**PROBLEM REQUIREMENTS**
Should a line below contain the word "bands", report it.

**INFORMATION SUPPLIED**
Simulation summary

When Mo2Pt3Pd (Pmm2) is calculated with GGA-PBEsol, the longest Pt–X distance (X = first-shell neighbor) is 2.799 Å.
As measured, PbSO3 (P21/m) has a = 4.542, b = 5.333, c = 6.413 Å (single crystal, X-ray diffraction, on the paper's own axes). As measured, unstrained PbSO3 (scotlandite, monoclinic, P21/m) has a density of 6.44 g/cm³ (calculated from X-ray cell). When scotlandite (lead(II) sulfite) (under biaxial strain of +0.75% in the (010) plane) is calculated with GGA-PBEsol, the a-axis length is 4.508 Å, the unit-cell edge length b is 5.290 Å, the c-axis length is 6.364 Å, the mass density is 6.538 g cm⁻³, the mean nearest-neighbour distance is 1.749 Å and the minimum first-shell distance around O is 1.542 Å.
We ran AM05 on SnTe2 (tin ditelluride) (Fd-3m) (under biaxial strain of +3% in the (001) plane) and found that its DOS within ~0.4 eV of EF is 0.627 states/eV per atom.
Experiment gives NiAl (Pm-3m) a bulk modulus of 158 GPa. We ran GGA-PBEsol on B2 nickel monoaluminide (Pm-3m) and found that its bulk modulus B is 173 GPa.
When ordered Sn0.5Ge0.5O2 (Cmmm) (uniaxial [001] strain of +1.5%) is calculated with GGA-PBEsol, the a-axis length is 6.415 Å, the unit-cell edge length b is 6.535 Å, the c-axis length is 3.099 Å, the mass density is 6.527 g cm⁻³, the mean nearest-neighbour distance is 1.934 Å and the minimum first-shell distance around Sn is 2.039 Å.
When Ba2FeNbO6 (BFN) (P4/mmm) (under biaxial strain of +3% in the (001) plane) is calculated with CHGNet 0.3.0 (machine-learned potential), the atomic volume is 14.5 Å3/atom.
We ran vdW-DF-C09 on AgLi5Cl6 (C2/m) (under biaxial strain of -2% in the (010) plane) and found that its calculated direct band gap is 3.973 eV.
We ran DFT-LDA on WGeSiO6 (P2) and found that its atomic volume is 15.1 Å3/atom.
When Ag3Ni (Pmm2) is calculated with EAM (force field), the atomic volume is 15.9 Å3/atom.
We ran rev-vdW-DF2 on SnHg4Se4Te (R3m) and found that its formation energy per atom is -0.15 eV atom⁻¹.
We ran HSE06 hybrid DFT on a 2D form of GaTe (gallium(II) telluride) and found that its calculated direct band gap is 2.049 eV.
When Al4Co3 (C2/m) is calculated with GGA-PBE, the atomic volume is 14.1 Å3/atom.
* * *
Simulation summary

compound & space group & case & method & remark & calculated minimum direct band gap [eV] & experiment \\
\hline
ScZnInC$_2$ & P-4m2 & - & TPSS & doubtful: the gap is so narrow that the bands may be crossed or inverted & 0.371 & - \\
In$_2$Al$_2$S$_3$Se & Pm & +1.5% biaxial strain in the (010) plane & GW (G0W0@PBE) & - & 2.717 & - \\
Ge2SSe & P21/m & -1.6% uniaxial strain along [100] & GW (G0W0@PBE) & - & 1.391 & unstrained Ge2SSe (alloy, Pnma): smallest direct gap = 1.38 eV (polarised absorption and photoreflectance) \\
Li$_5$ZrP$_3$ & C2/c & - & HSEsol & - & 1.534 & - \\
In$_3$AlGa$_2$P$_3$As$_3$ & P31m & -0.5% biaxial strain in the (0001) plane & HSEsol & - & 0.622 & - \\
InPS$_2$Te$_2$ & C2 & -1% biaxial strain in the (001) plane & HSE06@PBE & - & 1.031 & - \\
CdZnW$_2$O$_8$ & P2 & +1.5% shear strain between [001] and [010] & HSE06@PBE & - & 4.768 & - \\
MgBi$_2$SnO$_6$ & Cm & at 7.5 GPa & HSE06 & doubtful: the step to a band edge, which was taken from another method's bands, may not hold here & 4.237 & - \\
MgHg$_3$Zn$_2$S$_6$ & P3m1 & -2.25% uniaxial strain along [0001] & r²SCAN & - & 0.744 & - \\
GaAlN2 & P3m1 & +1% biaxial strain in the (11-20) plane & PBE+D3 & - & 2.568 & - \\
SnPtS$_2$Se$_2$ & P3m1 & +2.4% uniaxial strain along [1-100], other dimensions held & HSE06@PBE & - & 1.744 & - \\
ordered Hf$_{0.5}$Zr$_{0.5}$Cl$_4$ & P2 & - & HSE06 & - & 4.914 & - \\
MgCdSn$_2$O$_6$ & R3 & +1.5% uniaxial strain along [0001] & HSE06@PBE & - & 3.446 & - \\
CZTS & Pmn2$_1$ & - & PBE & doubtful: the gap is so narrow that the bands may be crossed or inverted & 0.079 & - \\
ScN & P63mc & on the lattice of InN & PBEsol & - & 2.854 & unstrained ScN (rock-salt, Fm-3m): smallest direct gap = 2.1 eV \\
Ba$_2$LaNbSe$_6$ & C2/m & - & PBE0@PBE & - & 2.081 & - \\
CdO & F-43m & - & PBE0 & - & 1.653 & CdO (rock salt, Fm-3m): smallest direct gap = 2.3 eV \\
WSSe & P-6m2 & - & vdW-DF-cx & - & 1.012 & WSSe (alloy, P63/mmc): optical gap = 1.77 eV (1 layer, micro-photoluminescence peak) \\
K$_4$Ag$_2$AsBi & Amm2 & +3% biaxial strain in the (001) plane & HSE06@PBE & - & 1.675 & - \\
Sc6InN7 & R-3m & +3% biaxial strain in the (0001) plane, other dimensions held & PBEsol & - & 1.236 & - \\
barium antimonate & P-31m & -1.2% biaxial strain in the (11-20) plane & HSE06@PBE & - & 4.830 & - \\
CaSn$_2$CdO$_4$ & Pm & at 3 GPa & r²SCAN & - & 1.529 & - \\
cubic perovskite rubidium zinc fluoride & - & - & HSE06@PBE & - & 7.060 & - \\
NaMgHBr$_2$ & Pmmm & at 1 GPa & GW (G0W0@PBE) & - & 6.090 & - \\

**COMPLETED TASK**
ScZnInC$_2$ & P-4m2 & - & TPSS & doubtful: the gap is so narrow that the bands may be crossed or inverted & 0.371 & - \\
MgBi$_2$SnO$_6$ & Cm & at 7.5 GPa & HSE06 & doubtful: the step to a band edge, which was taken from another method's bands, may not hold here & 4.237 & - \\
CZTS & Pmn2$_1$ & - & PBE & doubtful: the gap is so narrow that the bands may be crossed or inverted & 0.079 & - \\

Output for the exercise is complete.